Study questions:
• a. Using the text on Lancelot du Lac, decide whether each statement agrees with it. Answer yes or no for each, and quote exactly the words that decide the matter. (i) Galahad was the son of Lancelot and Elaine of Corbenic. (ii) Lancelot returned the love of Elaine of Astolat. (iii) The lovers in courtly love, according to its rules, were married to each other.
• b. In one or two sentences, explain why, according to the text on Lancelot du Lac, Lancelot could not be the knightly ideal in the way that Galahad is.
• c. Which group of artists does the text on Lancelot du Lac name as having drawn a lot of inspiration from Elaine of Astolat?

Selected text:
Lancelot du Lac

God Speed by Edmund Leighton

Lancelot du Lac was the bravest knight in the court of Camelot!   His most famous tales involved his love with Guinevere.   Lancelot was added to the Arthurian legends by Chretien de Troyes, a French poet in the thirteenth century.    His first ever tale was the Knight and the Cart.

Lancelot’s surname du Lac gives a hint to his origins as being the adoptive son (or in some tales actual son) of the Lady of the Lake.   He is connected to both the Christian world of medieval Europe and the Pagan world of Avalon!   

While Lancelot and Guinevere is the most remembered tale of love, Lancelot had another lover.    Elaine of Corbenic was a young woman who fell in love with Lancelot, and even went as far as to have herself glamoured to look like his lover Guinevere in order to sleep with him.   This union would beget a son, and his name was Galahad.   Galahad was the supreme virtuous knight!    He is the knightly ideal in a way Lancelot could not be due to his romantic and sexual relationship with his queen!

A second Elaine would love Lancelot, and in fact die of love for him.   She was Elaine of Astolat, and she was imprisoned in a tower of Astolat.   She fell in love with Lancelot while looking through her window, and hers was an entirely unrequited love.   She famously appeared in Malory’s Le Morte D’Arthur and Tennyson’s Idylls of the King and also his poem “The Lady of Shalott.”    Elaine was a hugely favored figure in the nineteenth century art world.    She provided a lot of inspiration for the Pre-Raphaelite Brotherhood, and other later Pre-Raphaelite inspired artists!

Lancelot is the archetype of the knightly lover of a queen.    Guinevere is the queen that falls in love with Lancelot, and they are together in most tellings of the legends that contain Lancelot as a figure!    He is powerful and strong as well as brave and the picture of chivalry.   Stories of the love of Lancelot and Guinevere were favorite topics of Bards and other traveling poets and Minstrels in the medieval period.   Royal courts became places that embraced the tenets of courtly love and the chivalric code!

The medieval code of chivalry was something that Lancelot was skilled at living and abiding by.   Within the lifestyle of the code of chivalry is the close link to the rules of courtly love.   The rules of courtly love center on unmarried (to each other) lovers that flirt and play games within the court.    Noble knights often took queens and princesses as their courtly lovers.   This was seen as a totally chaste type of love, more of game than anything real.    Some took it further in actually falling in love and becoming true lovers in the sexual sense!

Courtly love in the sexual sense is what happened with Lancelot and Guinevere.    In many tellings of the legends they are not very subtle or cautious in their flirtations and trysts.   The two are certainly suspected by several other knights who tell Arthur about their suspicions.   Eventually Arthur sees the truth, and while there are examples of him being seemingly fine with the liaison, in most cases he becomes enraged.

Supplied information:

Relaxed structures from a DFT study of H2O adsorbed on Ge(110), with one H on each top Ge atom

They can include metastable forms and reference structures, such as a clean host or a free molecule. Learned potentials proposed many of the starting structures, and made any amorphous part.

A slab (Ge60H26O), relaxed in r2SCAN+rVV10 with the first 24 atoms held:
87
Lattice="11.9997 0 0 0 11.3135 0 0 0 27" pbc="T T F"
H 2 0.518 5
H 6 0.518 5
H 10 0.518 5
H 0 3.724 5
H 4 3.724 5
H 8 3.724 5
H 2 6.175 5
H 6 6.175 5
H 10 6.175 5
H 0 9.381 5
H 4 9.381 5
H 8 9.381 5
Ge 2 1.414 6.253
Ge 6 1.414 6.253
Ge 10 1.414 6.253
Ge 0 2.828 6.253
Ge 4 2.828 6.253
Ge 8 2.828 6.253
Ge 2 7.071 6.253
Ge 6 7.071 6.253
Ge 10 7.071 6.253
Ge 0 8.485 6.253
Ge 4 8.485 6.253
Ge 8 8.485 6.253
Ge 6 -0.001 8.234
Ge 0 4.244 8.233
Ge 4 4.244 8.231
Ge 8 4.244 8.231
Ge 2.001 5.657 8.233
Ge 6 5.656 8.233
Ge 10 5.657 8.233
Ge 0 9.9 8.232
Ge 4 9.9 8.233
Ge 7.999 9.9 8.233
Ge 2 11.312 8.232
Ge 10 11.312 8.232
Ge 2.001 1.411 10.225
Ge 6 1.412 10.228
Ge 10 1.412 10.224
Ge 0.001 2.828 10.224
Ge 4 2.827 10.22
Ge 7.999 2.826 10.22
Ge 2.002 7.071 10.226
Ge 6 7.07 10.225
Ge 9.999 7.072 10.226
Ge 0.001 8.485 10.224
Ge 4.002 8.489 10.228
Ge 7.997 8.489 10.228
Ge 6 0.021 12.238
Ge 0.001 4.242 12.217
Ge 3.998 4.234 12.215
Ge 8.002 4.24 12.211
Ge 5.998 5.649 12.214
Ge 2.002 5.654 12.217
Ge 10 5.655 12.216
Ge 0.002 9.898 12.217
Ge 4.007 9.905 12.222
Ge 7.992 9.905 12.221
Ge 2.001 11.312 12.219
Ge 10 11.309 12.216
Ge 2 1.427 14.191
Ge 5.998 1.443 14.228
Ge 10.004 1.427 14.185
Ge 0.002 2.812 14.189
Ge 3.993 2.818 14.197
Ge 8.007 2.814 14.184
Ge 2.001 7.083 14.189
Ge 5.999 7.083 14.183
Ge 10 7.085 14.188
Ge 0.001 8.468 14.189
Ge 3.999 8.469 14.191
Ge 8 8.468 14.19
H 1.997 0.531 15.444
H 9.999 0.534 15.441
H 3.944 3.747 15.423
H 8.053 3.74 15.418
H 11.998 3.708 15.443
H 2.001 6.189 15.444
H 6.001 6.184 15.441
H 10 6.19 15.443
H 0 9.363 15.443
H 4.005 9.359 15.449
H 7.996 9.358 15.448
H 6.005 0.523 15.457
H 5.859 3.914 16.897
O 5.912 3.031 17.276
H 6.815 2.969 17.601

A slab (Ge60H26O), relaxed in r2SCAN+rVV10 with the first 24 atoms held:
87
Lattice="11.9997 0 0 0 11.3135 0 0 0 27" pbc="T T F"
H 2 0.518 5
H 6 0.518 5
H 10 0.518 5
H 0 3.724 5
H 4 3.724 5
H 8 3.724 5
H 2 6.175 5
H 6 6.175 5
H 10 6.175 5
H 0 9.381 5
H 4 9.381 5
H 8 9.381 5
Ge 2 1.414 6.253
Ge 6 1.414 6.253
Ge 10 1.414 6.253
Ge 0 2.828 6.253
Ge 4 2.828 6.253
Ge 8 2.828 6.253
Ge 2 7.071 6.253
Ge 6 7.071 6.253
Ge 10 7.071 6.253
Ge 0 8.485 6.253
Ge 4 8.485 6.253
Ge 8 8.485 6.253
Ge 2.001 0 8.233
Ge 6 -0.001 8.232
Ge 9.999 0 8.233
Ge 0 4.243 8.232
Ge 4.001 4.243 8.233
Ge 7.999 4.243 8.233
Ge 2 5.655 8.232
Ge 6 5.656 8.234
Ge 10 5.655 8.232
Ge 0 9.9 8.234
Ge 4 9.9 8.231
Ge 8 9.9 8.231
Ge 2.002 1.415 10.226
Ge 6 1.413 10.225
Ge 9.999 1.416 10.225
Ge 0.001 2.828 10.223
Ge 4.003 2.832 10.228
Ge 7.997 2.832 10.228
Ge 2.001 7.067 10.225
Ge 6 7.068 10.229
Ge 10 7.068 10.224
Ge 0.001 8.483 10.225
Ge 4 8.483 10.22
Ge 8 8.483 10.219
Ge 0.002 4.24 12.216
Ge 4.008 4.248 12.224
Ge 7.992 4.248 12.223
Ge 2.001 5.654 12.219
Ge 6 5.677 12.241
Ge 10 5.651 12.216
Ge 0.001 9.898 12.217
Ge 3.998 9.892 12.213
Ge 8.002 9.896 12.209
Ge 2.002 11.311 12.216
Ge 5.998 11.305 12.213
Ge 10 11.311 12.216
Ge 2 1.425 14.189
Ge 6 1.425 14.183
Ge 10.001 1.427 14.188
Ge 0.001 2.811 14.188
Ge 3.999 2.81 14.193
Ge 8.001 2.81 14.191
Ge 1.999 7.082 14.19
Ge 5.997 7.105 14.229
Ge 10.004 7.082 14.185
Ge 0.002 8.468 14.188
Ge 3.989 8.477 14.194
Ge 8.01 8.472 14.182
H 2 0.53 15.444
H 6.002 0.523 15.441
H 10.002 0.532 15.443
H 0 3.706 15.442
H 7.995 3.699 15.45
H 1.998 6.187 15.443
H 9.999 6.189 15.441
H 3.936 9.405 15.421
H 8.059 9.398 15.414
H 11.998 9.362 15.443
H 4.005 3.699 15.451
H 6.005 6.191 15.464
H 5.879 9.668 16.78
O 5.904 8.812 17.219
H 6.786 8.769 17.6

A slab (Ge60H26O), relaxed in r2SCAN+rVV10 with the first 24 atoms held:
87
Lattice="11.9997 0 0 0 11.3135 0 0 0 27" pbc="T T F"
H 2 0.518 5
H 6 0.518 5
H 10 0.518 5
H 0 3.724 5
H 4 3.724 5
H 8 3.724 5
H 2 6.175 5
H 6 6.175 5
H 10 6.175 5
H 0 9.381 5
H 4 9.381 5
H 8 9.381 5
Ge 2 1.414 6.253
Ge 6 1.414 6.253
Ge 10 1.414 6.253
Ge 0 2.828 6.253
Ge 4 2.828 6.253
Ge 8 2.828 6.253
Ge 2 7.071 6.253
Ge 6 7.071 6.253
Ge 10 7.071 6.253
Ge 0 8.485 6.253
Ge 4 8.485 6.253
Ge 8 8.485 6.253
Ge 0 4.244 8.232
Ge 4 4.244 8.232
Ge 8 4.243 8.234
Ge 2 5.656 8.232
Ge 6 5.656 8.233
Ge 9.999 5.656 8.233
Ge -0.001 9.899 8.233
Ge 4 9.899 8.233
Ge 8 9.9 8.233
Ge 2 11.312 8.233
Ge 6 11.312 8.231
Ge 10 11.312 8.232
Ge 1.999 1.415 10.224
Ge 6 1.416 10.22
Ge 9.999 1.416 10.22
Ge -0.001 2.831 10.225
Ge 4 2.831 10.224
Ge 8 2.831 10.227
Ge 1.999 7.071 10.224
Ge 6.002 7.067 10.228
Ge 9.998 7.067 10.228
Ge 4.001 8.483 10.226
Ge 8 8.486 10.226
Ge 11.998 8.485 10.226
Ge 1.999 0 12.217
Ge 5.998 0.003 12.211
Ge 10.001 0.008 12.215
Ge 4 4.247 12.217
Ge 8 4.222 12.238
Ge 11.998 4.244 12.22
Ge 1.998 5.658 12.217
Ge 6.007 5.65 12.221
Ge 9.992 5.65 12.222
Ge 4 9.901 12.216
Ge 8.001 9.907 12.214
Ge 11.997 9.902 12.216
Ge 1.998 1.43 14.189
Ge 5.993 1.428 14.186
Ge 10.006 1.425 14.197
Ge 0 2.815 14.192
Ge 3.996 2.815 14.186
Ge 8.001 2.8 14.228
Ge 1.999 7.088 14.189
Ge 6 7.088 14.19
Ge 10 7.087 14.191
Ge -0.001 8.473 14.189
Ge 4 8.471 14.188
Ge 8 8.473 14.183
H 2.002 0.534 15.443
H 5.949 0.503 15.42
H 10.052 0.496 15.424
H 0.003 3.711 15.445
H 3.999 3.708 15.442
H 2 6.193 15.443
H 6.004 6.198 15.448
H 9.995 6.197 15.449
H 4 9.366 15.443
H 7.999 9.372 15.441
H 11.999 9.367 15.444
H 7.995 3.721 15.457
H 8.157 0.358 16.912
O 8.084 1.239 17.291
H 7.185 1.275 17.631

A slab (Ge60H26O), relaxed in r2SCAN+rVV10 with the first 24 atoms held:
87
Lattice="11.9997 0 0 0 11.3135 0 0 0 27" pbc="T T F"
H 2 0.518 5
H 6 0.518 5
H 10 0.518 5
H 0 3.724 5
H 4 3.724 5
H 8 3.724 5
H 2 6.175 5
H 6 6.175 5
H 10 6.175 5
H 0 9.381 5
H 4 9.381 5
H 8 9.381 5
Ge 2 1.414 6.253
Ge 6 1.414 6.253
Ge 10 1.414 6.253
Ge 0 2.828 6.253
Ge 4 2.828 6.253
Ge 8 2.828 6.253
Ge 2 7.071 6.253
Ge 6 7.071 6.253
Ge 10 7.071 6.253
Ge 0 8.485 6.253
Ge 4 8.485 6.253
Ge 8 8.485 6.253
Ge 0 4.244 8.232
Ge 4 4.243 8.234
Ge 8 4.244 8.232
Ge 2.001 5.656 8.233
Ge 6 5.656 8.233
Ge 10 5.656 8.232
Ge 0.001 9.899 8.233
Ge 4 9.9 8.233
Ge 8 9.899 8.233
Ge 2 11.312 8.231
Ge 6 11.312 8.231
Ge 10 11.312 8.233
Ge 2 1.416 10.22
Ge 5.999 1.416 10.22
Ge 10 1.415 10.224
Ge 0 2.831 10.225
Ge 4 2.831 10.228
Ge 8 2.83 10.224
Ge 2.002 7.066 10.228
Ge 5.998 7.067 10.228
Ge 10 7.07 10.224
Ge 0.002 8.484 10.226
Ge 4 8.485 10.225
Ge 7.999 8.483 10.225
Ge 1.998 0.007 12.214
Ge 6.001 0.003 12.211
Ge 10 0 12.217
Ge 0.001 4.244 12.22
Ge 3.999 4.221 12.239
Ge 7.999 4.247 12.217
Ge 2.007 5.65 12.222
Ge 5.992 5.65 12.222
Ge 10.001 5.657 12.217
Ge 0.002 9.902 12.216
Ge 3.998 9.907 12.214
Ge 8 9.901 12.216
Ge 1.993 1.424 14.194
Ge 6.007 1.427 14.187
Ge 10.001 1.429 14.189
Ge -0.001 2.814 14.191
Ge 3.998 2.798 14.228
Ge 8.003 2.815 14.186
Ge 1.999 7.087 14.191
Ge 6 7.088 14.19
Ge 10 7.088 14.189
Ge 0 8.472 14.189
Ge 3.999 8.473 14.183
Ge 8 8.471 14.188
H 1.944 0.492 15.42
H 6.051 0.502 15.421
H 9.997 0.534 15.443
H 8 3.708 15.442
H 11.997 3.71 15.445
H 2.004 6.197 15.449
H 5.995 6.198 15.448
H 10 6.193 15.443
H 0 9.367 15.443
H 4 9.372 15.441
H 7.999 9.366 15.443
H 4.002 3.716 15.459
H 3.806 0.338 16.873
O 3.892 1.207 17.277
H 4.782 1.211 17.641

Responses for each task:
• a.
(i) Yes: "This union would beget a son, and his name was Galahad."
(ii) No: "hers was an entirely unrequited love"
(iii) No: "The rules of courtly love center on unmarried (to each other) lovers"

• b. Lancelot could not be the knightly ideal in that way because he had a romantic and sexual relationship with his queen.

• c. The Pre-Raphaelite Brotherhood.